Tony the Tiger illustrates the point. In 1952, the Kellogg Company began using the cartoon character Tony the Tiger on its boxes of Frosted Flakes. Kellogg federally registered the tiger as its trademark in the classification of food products. In 1964, Exxon Mobil (then Standard Oil) started using a different cartoon tiger for promotion of its gasoline products. (Remember the slogan, “put a tiger in your tank”?) Exxon registered its tiger in the category of petroleum products.

Roughly thirty years of peaceful coexistence of the two tigers followed, but the tigers were expensive. Between 1952 and 1995, Kellogg spent more than $1 billion promoting Frosted Flakes with Tony’s image, while generating $5.3 billion in gross U.S. sales. Exxon Mobil and its predecessors spent over $100 million in advertising to promote its tiger and associated petroleum products. Then in 1992, Exxon began using its tiger to promote its new product line: the sale of foods and beverages. The new convenience stores were named “Tiger Marts.”

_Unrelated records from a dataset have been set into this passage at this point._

A fitted model's guesses for known or invented materials.

Crystal & Theory & Remark & W_sep [J/m^2] \\
\hline
Cu (001)/Sr-terminated SrHfO3 (101) (orthorhombic perovskite structure) & ML-r2SCAN+rVV10 & this method failed a lab check & 1.09 \\
Bi(0001) on Sr-ended SrHfO3(101) (orthorhombic perovskite structure) & ML-r2SCAN+rVV10 & this method failed a lab check & 0.38 \\
Ta (110)/MgAl2O4 (001) (spinel structure) & ML-r2SCAN+rVV10 & this method failed a lab check & 1.00 \\
CuPd(110) on SrO-ended SrTiO3(001) (cubic perovskite structure) & ML-r2SCAN+rVV10 & this method failed a lab check & 1.02 \\
Li(110) on ZnO(10−10) (wurtzite structure) & ML-r2SCAN+rVV10 & this method failed a lab check & 1.84 \\
AgMg(110) on BeAl2O4(100) (olivine structure) & ML-r2SCAN+rVV10 & this method failed a lab check & 1.68 \\
CuPd (110)/TaN-terminated Ta2N (11−21) (ε-Fe2N structure) & ML-r2SCAN+rVV10 & this method failed a lab check & 3.90 \\
CuPd(110) on LiGaO2(010) (β-NaFeO2 structure) & ML-r2SCAN+rVV10 & this method failed a lab check & 1.38 \\
Sn (100)/Nb2C (0001) (anti-CdI2 structure) & ML-r2SCAN+rVV10 & this method failed a lab check & 3.31 \\
Pd (111)/ReO3 (110) (rhenium trioxide structure) & ML-r2SCAN+rVV10 & this method failed a lab check & 0.73 \\
Rh (111)/Mo2C (110) (ζ-Fe2N structure) & ML-r2SCAN+rVV10 & this method failed a lab check & 4.69 \\
Ba (110)/Mo-terminated MoC (0001) (tungsten carbide structure) & ML-r2SCAN+rVV10 & this method failed a lab check & 1.81 \\
Pb (111)/MoB (112) (α-MoB structure) & ML-r2SCAN+rVV10 & this method failed a lab check & 1.68 \\
V(110) on HfN(001) (rock salt structure) & ML-r2SCAN+rVV10 & this method failed a lab check & 3.55 \\
Cu3Au (111)/Sn-terminated Ti2SnC (0001) (211 MAX structure) & ML-r2SCAN+rVV10 & this method failed a lab check & 2.24 \\
Ga (010)/Zr-terminated SrZrO3 (010) (orthorhombic perovskite structure) & ML-r2SCAN+rVV10 & this method failed a lab check & 0.93 \\
Ca (111)/LaGaO3 (120) (orthorhombic perovskite structure) & ML-r2SCAN+rVV10 & this method failed a lab check & 2.02 \\
Pb (111)/LiNbO3 (11−20) (lithium niobate structure) & ML-r2SCAN+rVV10 & this method failed a lab check & 0.36 \\
V (110)/BaF2 (111) (fluorite structure) & ML-r2SCAN+rVV10 & this method failed a lab check & 0.77 \\
Cd (0001)/BiOCl (001) (matlockite structure) & ML-r2SCAN+rVV10 & this method failed a lab check & 0.32 \\
Au (111)/Al-terminated Nb2AlC (0001) (211 MAX structure) & ML-r2SCAN+rVV10 & this method failed a lab check & 3.28 \\
W (110)/MoO2 (010) (tugarinovite structure) & ML-r2SCAN+rVV10 & this method failed a lab check & 3.19 \\
Ta (110)/NiSi2 (111) (fluorite structure) & ML-r2SCAN+rVV10 & this method failed a lab check & 3.92 \\
Ru (0001)/SrVO3 (110) (cubic perovskite structure) & ML-r2SCAN+rVV10 & this method failed a lab check & 1.66 \\
Pt(001) on WO3(−101) (monoclinic tungsten trioxide structure) & ML-r2SCAN+rVV10 & this method failed a lab check & 0.58 \\
Tl(0001) on CoSi(110) (FeSi structure) & ML-r2SCAN+rVV10 & this method failed a lab check & 1.30 \\
Ga (010)/Al2O3 (0001) (corundum structure) & ML-r2SCAN+rVV10 & this method failed a lab check & 0.96 \\
CoAl (110)/SrMoO4 (001) (scheelite structure) & ML-r2SCAN+rVV10 & this method failed a lab check & 0.82 \\
Ba (110)/AlN (10−10) (wurtzite structure) & ML-r2SCAN+rVV10 & this method failed a lab check & 1.47 \\
Re (0001)/SrF2 (111) (fluorite structure) & ML-r2SCAN+rVV10 & this method failed a lab check & 0.55 \\
Cu3Au (111)/MgF2 (100) (rutile structure) & ML-r2SCAN+rVV10 & this method failed a lab check & 0.34 \\
Pd(111) on HfO2(110) (polar orthorhombic hafnia structure) & ML-r2SCAN+rVV10 & this method failed a lab check & 1.68 \\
# Predictions of a model fitted to DFT for known or invented materials

Formula  Space group  System  Functional  Remark  Result
ZnP2O4  P21/c  F-on-O substitution  ML-r2SCAN+rVV10 with HSE06 band edges  further charges may be stable  (1+/0) thermodynamic transition level above the valence band edge 2.93 eV
MoPdB(150)  Cmcm  -  ML-r²SCAN  -  work function 4.82 eV
LaCuSnS3  Pnma  interstitial La diffusion, ion charge: 1, path: the easiest  ML-HSE06 on a learned potential's paths  -  barrier height for migration 1.39 eV
KNbO3/La0.5Bi0.5Al0.25Sc0.75O3, strained to CaTiO3 (001)  -  -  an ML model of a dielectric-dependent hybrid+SOC  this method failed a lab check  CBO (La0.5Bi0.5Al0.25Sc0.75O3 relative to KNbO3) 1.72 eV
Ru3Rh(100)  Amm2  -  ML-r²SCAN  -  surface energy 2.81 J/m2
W2(PO4)3  C2/c  neutral vacancy on the O sublattice, oxygen-rich environment  ML-r²SCAN  -  formation energy E_f 4.15 eV
Ca2Ta2O7(100) (Fd-3m)/Cu3NbS4(110) (P-43m) stack, lattice match 2  -  -  ML-r2SCAN+rVV10 with HSE06 band edges  -  VBO (Ca2Ta2O7 relative to Cu3NbS4) -0.60 eV
HfTa5N5  Cm  -  ML-r²SCAN  -  formation enthalpy -1.32 eV per atom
Within ML-r2SCAN+rVV10, As16S17 in P2 is found to have a stiffness matrix element C33 of 20 GPa.

Within ML-r2SCAN, Mg2Ni3Zn in Cmmm is found to have a stiffness matrix element C33 of 153 GPa.

Within ML-r2SCAN, Ti2Te3 in C2/m is found to have a stiffness matrix element C33 of 90 GPa.

Pt10H10Br4MnN2 in C2/c was studied in ML-r2SCAN+rVV10, where its stiffness matrix element C33 equals 88 GPa.

Within ML-r2SCAN, Ra2Mg2As2O in C2/m is found to have a stiffness matrix element C33 of 75 GPa.

Within ML-r2SCAN, La2MoO4(SeO3)2 in P-1 is found to have a stiffness matrix element C33 of 121 GPa.

ZnAs in P4/mmm was studied in ML-r2SCAN, where its stiffness matrix element C33 equals 125 GPa.

Within ML-r2SCAN, SnAl in R-3 is found to have a stiffness matrix element C33 of 93 GPa.

Ti9Si2Al in P4/mmm was studied in ML-r2SCAN, where its stiffness matrix element C33 equals 185 GPa.

Within ML-r2SCAN, SeCu3 in I4/mmm is found to have a stiffness matrix element C33 of 96 GPa.

Ba3YZn4 in P4/mmm was studied in ML-r2SCAN, where its stiffness matrix element C33 equals 51 GPa.

Sc3Ni2MoPt4W2 in P3m1 was studied in ML-r2SCAN, where its stiffness matrix element C33 equals 332 GPa.

Within ML-r2SCAN+rVV10, La2SbN in Pnma is found to have a stiffness matrix element C33 of 86 GPa.

Within ML-r2SCAN, Al2Zr3Rh2 in C2/m is found to have a stiffness matrix element C33 of 201 GPa.

Ta2Ga5Mn in P-6m2 was studied in ML-r2SCAN, where its stiffness matrix element C33 equals 237 GPa.

Within ML-r2SCAN, Ca6Zr10Ga3Sb3N17 in I-4m2 is found to have a stiffness matrix element C33 of 191 GPa.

Properties predicted by machine learning for known or invented materials

ML-r2SCAN run on orthorhombic BaCa₂Rh [Cmcm], (110) face finished: electron work function = 2.35 eV
ML-HSE06 run on monoclinic CuO₆Ru₂Zn [C2/m] finished: predicted VBM–CBM gap = 1.44 eV
ML-r2SCAN run on tetragonal Co₂PbTi₃V₃Zr₂ [P4/mmm] finished: formation enthalpy = -0.15 eV atom⁻¹
ML-r2SCAN run on SiSe2 [I-4], (101) surface finished: surface energy per unit area = 0.41 J/m2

La2Mn4SPt [Amm2, no. 38]
functional: ML-r²SCAN
mean acoustic wave velocity: 2.43 km/s

AlLuSe3 [P4/mmm, no. 123]
functional: ML-r2SCAN+rVV10
estimated minimum vertical gap between the valence and conduction bands: 1.22 eV

AlInOS2 [Cmc2_1, no. 36], 300 K
functional: ML-r2SCAN+rVV10
median lifetime of heat-carrying phonons: 18.7 ps

Si2SeS3 [Pm, no. 6], V_{Si}⁰ center, Si-rich growth conditions
functional: ML-r2SCAN+rVV10
unrelaxed formation energy E_f: 6.3 eV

ML-DFT (r2SCAN) predicts that SrYCa₂P₂ [#164] has an imaginary part of the interband dielectric function at 2 eV of 3.59.
ML-r2SCAN+U and HSE06 gives MgTi₃Sn₂(PO₄)₆ [#1] a highest polar LO phonon frequency of 1261 cm⁻¹.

Estimates, from a fitted model

Columns: ML-estimated bandgap [eV]; ML-estimated enthalpy of formation from the elements [eV per atom]; ML-estimated hardness [GPa]
Ta$_{2}$FeNO$_{5}$: 1.6 -2.38 9.0
P$\bar{3}$ K$_{3}$TmP$_{2}$O$_{8}$: 7.3 -2.94 3.20
In$_{0.96}$Ga$_{0.04}$As$_{0.9}$P$_{0.1}$: 0.54 -0.30 3.88
Nb$_{0.02}$W$_{0.98}$Se$_{2}$: 1.5 -0.64 4.11
Pmn2$_{1}$ TiAg$_{3}$S$_{4}$: 1.7 -0.58 1.35
Hf$_{3}$Ni$_{3}$H$_{2}$O$_{10}$: 3.2 -2.45 9.3
Tm(CuSe)$_{3}$: 0.9 -0.87 2.11
Cs$_{3}$Bi$_{0.1}$Sb$_{1.9}$Br$_{9}$: 2.5 -1.31 0.55
R-3m Al4C2.55S0.45: 2.2 -0.42 9.4
Bi$_{3}$Sb$_{0.98}$Nb$_{0.02}$O$_{7}$: 2.9 -1.38 4.46
Al$_{0.18}$B$_{5.82}$P: 3.2 -0.37 29.3
Er$_{8}$TiCl$_{17}$: 1.2 -2.28 2.20
Mg$_{6}$Ga$_{2}$SnSe$_{11}$: 2.2 -1.11 2.52
TlBiTeS: 0.18 -0.32 0.61
Cs$_{2}$CuCl$_{2.8}$Br$_{1.2}$: 1.9 -1.63 0.94
P$\bar{3}$m1 Zr$_{0.95}$Ti$_{0.05}$Se$_{2}$: 0.9 -1.49 1.67
Pr$_{2}$Mo$_{3}$O$_{12}$: 3.6 -2.61 4.00
WCdCa$_2$O$_6$: 3.5 -2.63 6.4
Mg$_{5}$ZnSb$_{3}$P: 0.8 -0.50 1.47
Nd$_{0.01}$Sb$_{1.99}$Te$_{3}$: 0.25 -0.13 0.72
NaIn$_{2}$Se$_{3}$Br: 2.2 -0.93 1.14
LaAgCsTe$_{3}$: 1.4 -1.19 1.20
Cs$_{2}$SnI$_{5.52}$Cl$_{0.48}$: 1.3 -1.12 0.64
Si$_{3}$Os$_{1.98}$Fe$_{0.02}$: 0.9 -0.42 13.4
Zn$_{5}$P$_{11}$O$_{30}$: 7.1 -2.34 7.0
Fe$_{0.6}$Mn$_{0.4}$Pb$_{2}$C$_{6}$N$_{6}$: 3.4 0.26 1.91
Ca$_{6}$Co(CN$_{2}$)$_{2}$N$_{3}$: 2.1 -0.92 5.0
InScCuS$_{3.5}$: 1.6 -1.21 3.30
Sm$_{2}$Sc$_{2}$H$_{6}$O$_{9}$: 5.2 -2.58 4.82
Al$_{2}$Ge$_{2}$O$_{8}$Sr: 5.6 -2.81 6.4
KSb$_{0.5}$La$_{0.5}$S$_{2}$: 2.3 -1.46 1.35
YAgTeS: 1.7 -1.31 1.95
# Output of a DFT surrogate for known or invented materials

Formula	Symmetry	Functional	Result
SiZrNi4Mg2	P-6m2	ML-r²SCAN	lightness (L*) 76.3
Ti3HfAs2	I4mm	ML-r²SCAN	elastic stiffness C11 210 GPa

Q: What does ML-r²SCAN+rVV10 on a learned potential's paths give for La diffusion via vacancies in La8PdGa2 (C2/m, no. 12) (path: the easiest)?
A: The activation energy for migration is 0.40 eV.

Task: estimate the ML-HSE06 on a learned potential's paths result for Si diffusion via vacancies in AlSi2 (P6222, no. 180) (path: the easiest).
Answer: activation energy for migration 0.37 eV

Q: What does ML-r²SCAN+rVV10 on a learned potential's paths give for migration of the Cu interstitial in BaCuPrTe2Se (Cmcm, no. 63) (ion charge: 1, path: the easiest)?
A: The activation energy for migration is 0.52 eV.

Q: What does ML-HSE06 on a learned potential's paths give for migration of the Ag interstitial in Ag2MgGeTe4 (I-42m, no. 121) (ion charge: 1, path: the easiest)?
A: The activation energy for migration is 0.25 eV.

Task: estimate the ML-HSE06 on a learned potential's paths result for In diffusion via vacancies in AlIn2Ga3As6 (P3m1, no. 156) (ion charge: 3, path: the easiest).
Answer: activation energy for migration 1.63 eV

Q: What does ML-r²SCAN on a learned potential's paths give for Ga migration by the vacancy mechanism in Ga2(NO4)F (P-1) (charge: 2, path: the easiest)?
A: The activation energy for migration is 1.20 eV.

Q: What does ML-r²SCAN on a learned potential's paths give for migration of the La interstitial in LaY8 (Fmm2, no. 42) (path: the easiest)?
A: The activation energy for migration is 0.38 eV.

Task: estimate the ML-r²SCAN on a learned potential's paths result for Ge migration by the interstitial mechanism in La3ZrTaGe6Pd12 (P1) (path: the easiest).
Answer: activation energy for migration 0.60 eV

Q: What does ML-r²SCAN+rVV10 on a learned potential's paths give for In migration by the vacancy mechanism in InSb (F-43m) (charge: 3, path: the easiest)?
A: The activation energy for migration is 1.34 eV.

Task: estimate the ML-r²SCAN+rVV10 on a learned potential's paths result for Se diffusion via vacancies in BaBi2Se4 (R-3m, no. 166) (ion charge: -2, path: the easiest).
Answer: activation energy for migration 1.06 eV

Q: What does ML-r²SCAN+rVV10 on a learned potential's paths give for Te migration by the vacancy mechanism in Cd2TeS (I-42d) (charge: 2, path: the easiest)?
A: The activation energy for migration is 1.21 eV.

Task: estimate the ML-HSE06 on a learned potential's paths result for migration of the As interstitial in Mg6Bi3As (Ia-3, no. 206) (path: the easiest).
Answer: activation energy for migration 0.78 eV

Unfortunately for Exxon, it had never expanded its federal trademark registration beyond the category of petroleum products. Kellogg filed suit claiming trademark infringement, trademark dilution, and seeking an injunction prohibiting the further use of the Exxon tiger. Exxon responded that Kellogg knew of its use of the tiger trademark with food sales and had acquiesced in it. Kellogg contended that Exxon’s encroachment was a slow progression that had not given rise to actionable confusion until recently.

Initially, Kellogg lost, but its claims were later reinstated by the Sixth Circuit Court of Appeals. That Court noted that under federal trademark law (the Lanham Act), the touchstone of liability is whether one party’s use of a disputed trademark is likely to cause confusion among consumers about the origin of goods offered by the parties. The Appeals Court found that the “progressive encroachment” analysis turned on the likelihood of consumer confusion resulting from one party’s moving into the same or similar market area as the other party. Exxon asked the United States Supreme Court to take the case and clarify inconsistencies among the Circuit Courts. Late in 2000, however, the Supreme Court denied certiorari, allowing the Sixth Circuit decision to stand.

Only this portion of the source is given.